Sotheby’s auctioneer, which described it as “the revolutionary song that marked the Beatles’ transformation from pop icons to artists”, expects the manuscript to fetch $500-700,000 when it goes under the hammer on June 18.
The single sheet of paper features a rough draft of the lyrics, including crossings out and a spelling error where “film” is written as “flim”.
On the reverse side is a neater version written in capital letters and with fewer corrections.
Apparently added later is the line: “I love to turn you on”, for which the song was banned by the BBC when it first came out in 1967 because the words were deemed to be a reference to taking drugs.
That did little to prevent the album on which the song appeared from becoming one of the Beatles’ most successful.
Sgt. Pepper’s Lonely Hearts Club Band topped the U.S. and British charts, won four Grammy awards in 1968 and is ranked number 26 in Rolling Stone magazine’s list of the 500 Greatest Songs of All Time.
The lyrics once belonged to Mal Evans, the Beatles’ road manager.
NEWSPAPER HEADLINES
The lyrics provide a glimpse into the band’s methods, with Lennon noting where Paul McCartney would insert his more upbeat verse.
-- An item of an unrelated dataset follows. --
Simulation summary

At the HSE12 level, the (110) surface plane of AuPd$_4$W (#47) (4.5 Å film) (remark: doubtful: the average over energy may be far from the value at the Fermi level itself, and can even change the other way) shows a DOS near E$_F$ (about ±0.2 eV) of 0.311 states/eV per atom.
At the HSE06 level, wolframite-type WZnO$_4$ shows a theoretical width of the largest electronic gap close to E$_F$ of 4.326 eV and a theoretical ε(lowest unoccupied) − ε(highest occupied) of 4.326 eV.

Lennon’s words appear to be inspired by newspaper headlines and articles.
The song includes the words “He blew his mind out in a car/He didn’t notice that the lights had changed”, widely accepted to be a reference to the accidental death in a car crash of Lennon and McCartney’s friend Tara Browne.
On a lighter note, the final verse about “four thousand holes in Blackburn Lancashire” was taken from a report on the high number of potholes on the roads.
McCartney’s contribution, an upbeat middle passage about falling out of bed and dashing to catch the bus, does not appear on the manuscript to be sold.
“With its languorous cry of ‘I’d love to turn you on,’ the song was generally interpreted as a hymn to drug use,” said Norman Philip, a leading Beatles biographer and author of John Lennon: The Life.
“Actually, it is a cry of despair from John, trapped as he then was in the Beatles’ smiley collective image and an atrophied first marriage, yet still lacking the resolution to break out, join forces with Yoko Ono and become the ‘real’ artist he had always pined to be.”